Norman Jewison’s beloved “Fiddler on the Roof” (1971) is not a perfect film. The story is somewhat repetitive, the second act doesn’t benefit from the memorable musical numbers of the first act, the entire thing suffers a little from a lack of continuity and its veeery long. The story however isn’t the important thing here – but rather its an opportunity to see a world and values and traditions (the good and the bad) which have long since faded.
“Fiddler on the Roof” is an adaptation of the much loved 1964 Broadway musical, the story of Tevye (Topol), a poor milkman living in a small rural village with five daughters and struggling to maintain his beliefs and religious traditions in a changing world. His three eldest strong willed daughters each want to marry for love and outside of the traditions that Tevye knows and cherishes; one to a poor man, one to a radical young Marxist who wants to leave their village for the big city, and one to a man who is not part of the Jewish faith. Tevye goes about his days mulling over what this all means with ponderings to the audience and to God, meanwhile his beloved village is being targeted by the local authorities under the order of the Tsar to expel the Jews.
Topol as Tevye is probably one of the reasons the film works to the extent it does. A lot of the run time is spent in conversation with the man, and he’s incredibly engaging. He’s big and warm and funny and wise, and its fun to be his friend as he tells us his story and as he sings his songs. Jewison (who funnily enough isn’t Jewish at all) has done a pretty good job in bringing the magic of the stage show to the screen while maintaining a realism that the stage show couldn’t achieve. The singing is not technically impressive, but deep and gravelly, the film benefits from the grand plains of Croatia but was filmed with a woman’s stocking over the camera to create a more earthy and gritty tone.
What is nice is getting to know the villagers and how they go about their lives, their customs, the mannerisms of the characters, their Yiddish expressions and idiosyncrasies. The film is jam packed with quick and funny moments, particularly at the hands of Tevye trying to avoid getting in trouble from his sharp and formidable wife Golde (Norma Crane) and the flurry of townspeople spouting wisdom always with a touch of cynicism, (the village Yente has a few well timed little snipes).
The musical numbers are big and theatrical, catchy, and often touching. I was a little surprised that there weren’t more big group numbers featuring the entire ensemble cast, its certainly the type of musical that would suit it – “Tradition” has the entire chorus getting into it, but they don’t appear on screen and it’s a bit of a shame. “Matchmaker” is fun and has some nice choreography, “Sunrise, Sunset” is beautiful (my girlfriend’s grandad got very choked up over this one) and “Miracle of Miracles” is one of those joyous tunes that I found myself humming days later.
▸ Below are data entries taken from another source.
Compound & Symmetry & Method & Result \\
\hline
CaMn2Si2 & I4/mmm & DFT-r2SCAN & ω$_{p}$ 1.74 eV; Fermi-surface rms average of v$_{F}$ 2.51 ×10⁵ m/s; resistivity–mean free path product (ρλ) 42.4 ×10⁻¹⁶ Ω m²; smallest intraband plasma frequency 1.73 eV; maximum Drude plasma frequency 1.78 eV; ρ$_{0λ}$ along the best axis 40.3 ×10⁻¹⁶ Ω m² \\
SrPt3Bi3 & P63/m & r2SCAN+rVV10 & electronic density of states N(E$_{F}$) with SO coupling 0.76 per eV per atom \\
orthorhombic In$_{13}$Bi$_{3}$ & Amm2, orthorhombic & DFT-r2SCAN & ω$_{p}$ 4.93 eV; Fermi-surface rms average of v$_{F}$ 8.02 ×10⁵ m/s; resistivity–mean free path product (ρλ) 17.5 ×10⁻¹⁶ Ω m²; smallest intraband plasma frequency 4.44 eV; maximum Drude plasma frequency 5.35 eV; ρ$_{0λ}$ along the best axis 14.9 ×10⁻¹⁶ Ω m² \\
triclinic C$_{40}$H$_{24}$F$_{4}$N$_{2}$O$_{8}$Rh$_{2}$ & P$\bar{1}$, triclinic & r2SCAN+rVV10 & energy above the convex hull 264 meV/atom; cohesion energy 5.43 eV/atom; ρ 1.66 g cm⁻³ \\
orthorhombic EuGa$_{2}$ & Imma, orthorhombic & DFT-r2SCAN & partial DOS of Eu 5d states at E$_{F}$ per eV and Eu atom 0.58; partial DOS of Eu 4f states at E$_{F}$ per eV and Eu atom 0.38; partial DOS of Ga 4s states at E$_{F}$ per eV and Ga atom 0.031; partial DOS of Ga 4p states at E$_{F}$ per eV and Ga atom 0.20 \\
monoclinic Rb$_{2}$K$_{3}$OsO$_{6}$ & C2/m, monoclinic & DFT-r2SCAN & electron effective mass 6.40 m_0 \\
tetragonal Y$_{2}$IrZnC & P4/mmm, tetragonal & DFT-r2SCAN & ρλ along the worst axis 17.3 ×10⁻¹⁶ Ω m² \\
rhombohedral Eu$_{6}$TeO$_{12}$ & R$\bar{3}$, rhombohedral & DFT-r2SCAN & hole effective density of states (Nv) at 300 K 3.7e+20 cm⁻³; VB1–VB2 splitting in the spin channel of the VBM 0.00 eV; depth of the opposite-spin valence-band top below the VBM 1.25 eV \\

Calculated properties

1. AlCuW (P3112): OFR2 average DOS within approximately ±0.2 eV of the Fermi level 0.608 states/eV per atom
2. TiZn (101) (P4/mmm), d_slab = 4.5 Å: HSE06 average DOS within approximately ±0.2 eV of the Fermi level 1.139 states/eV per atom
3. HfPdSi2 (010) (Pmc21), d_slab = 20.9 Å: PBEsol average DOS within approximately ±0.2 eV of the Fermi level 0.570 states/eV per atom
4. Ba3Pd2Ga2 (Immm), (100) surface, 10.9 Å film: WC average DOS within approximately ±0.2 eV of the Fermi level 0.672 states/eV per atom
5. GeV5 (100) (Cmmm), d_slab = 10.3 Å: SG4 average DOS within approximately ±0.2 eV of the Fermi level 1.105 states/eV per atom
6. Rh3Sn (100) (I4/mmm), d_slab = 7.9 Å: WC average DOS within approximately ±0.2 eV of the Fermi level 1.029 states/eV per atom
7. Au2Bi2Ge (010) (P-1), d_slab = 6.0 Å: vdW-DF3-opt1 (remark: doubtful) average DOS within approximately ±0.2 eV of the Fermi level 0.509 states/eV per atom
8. ordered Hf0.5Ti0.5NbGe (I4mm): mBEEF average DOS within approximately ±0.2 eV of the Fermi level 0.502 states/eV per atom
9. Pd4AuIn (C2/m), (100) surface, 8.4 Å film: MGGAC average DOS within approximately ±0.2 eV of the Fermi level 0.549 states/eV per atom
10. C4TiVZr2 (R3m): r2SCAN average DOS within approximately ±0.2 eV of the Fermi level 0.301 states/eV per atom
11. Mg4Pt2InAl (P-6m2), (11-20) surface, 4.5 Å film: PBEsol average DOS within approximately ±0.2 eV of the Fermi level 0.637 states/eV per atom
12. Au8Ag (I4/mmm), (110) surface, 12.2 Å film: MS0 average DOS within approximately ±0.2 eV of the Fermi level 0.324 states/eV per atom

Calculated properties

r2SCAN+SOC predicts that a Pd4Te(110) slab (space group P-42_1c, no. 114) (7.6 Å film) (remark: doubtful: it includes the strain energy of another functional's geometry) has a γ_surf of 1.18 J/m^2. HISS predicts that a Zr2TaMoC4(11-20) slab (space group R3m, no. 160) (6.4 Å film) (remark: doubtful: it includes the strain energy of another functional's geometry) has a γ_surf of 3.26 J/m^2.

First-principles data

r2SCAN+D3(BJ) run on trigonal Te, Se_Te, 1 in 27 (remark: doubtful: it includes the strain energy of another functional's geometry) finished: substitution energy = 0.05 eV
DFT (PBEsol) run on PbCdSSe [R3m], In substituting for Pb, 1 in 7 (remark: doubtful) finished: substitution energy = 0.57 eV
DFT (r2SCAN) run on LiMg3Ag4 [Im-3m], Al substituting for Li, 1 in 4 (remark: doubtful: it includes the strain energy of another functional's geometry) finished: substitution energy = 0.04 eV
PET-MAD-S 1.6 (machine-learned potential) run on Hg1 Mg6 Sn1 [P4/mmm], As_Sn, 1 in 4 finished: substitution energy = -0.18 eV
DFT (r2SCAN) run on N2 Nb1 Zr1 [P-6m2], S_N, 1 in 18 finished: substitution energy = 2.65 eV
DFT (PBEsol) run on rock-salt LiF, Cd_Li, 1 in 16 finished: substitution energy = 6.08 eV
SevenNet-0 (machine-learned potential) run on Al1 Nb1 O4 [Cmmm], N_O (next to 1 Al and 2 Nb), 1 in 16 finished: substitution energy = 4.44 eV
RPBE run on Mg1 Ni1 [Pm-3m], Au_Ni, 1 in 16 (remark: doubtful: it includes the strain energy of another functional's geometry) finished: substitution energy = -0.78 eV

But these are all in the first half of the film, by the time the intermission rolls around, the tunes are fairly uninspiring and by this point the story has all but dried up and there’s not a whole lot to keep us rooted to the screen.
I think the biggest issue in the story is that the main complications come from each of Tevye and Golde’s daughters marrying outside of the Jewish customs. But by the time the eldest daughter marries the poor but honest tailor, there’s no real appeal in seeing the same thing happen twice again. The film touches on the political climate at the time and the persecution the Jews faced under the order of the Tsar and their eviction from the village, but only barely, and serves as only a distraction. So somehow the film is three hours long, spending far too much time on something that maybe should have been a third of the run time and then skims over other themes that perhaps could have fleshed out the narrative nicely.
For all it’s flaws, “Fiddler on the Roof” is a joyous and vibrant experience, with memorable characters and an iconic soundtrack. My girlfriend’s family is Jewish and we had put off watching Fiddler until we could do it with her grandparents, and I’m glad we did. For both of them, they had parents who lived in Eastern European countries at the turn of the twentieth century living in villages like the one Tevye and his family live in and it was obvious that getting a glimpse into this world for them was a beautiful and important thing.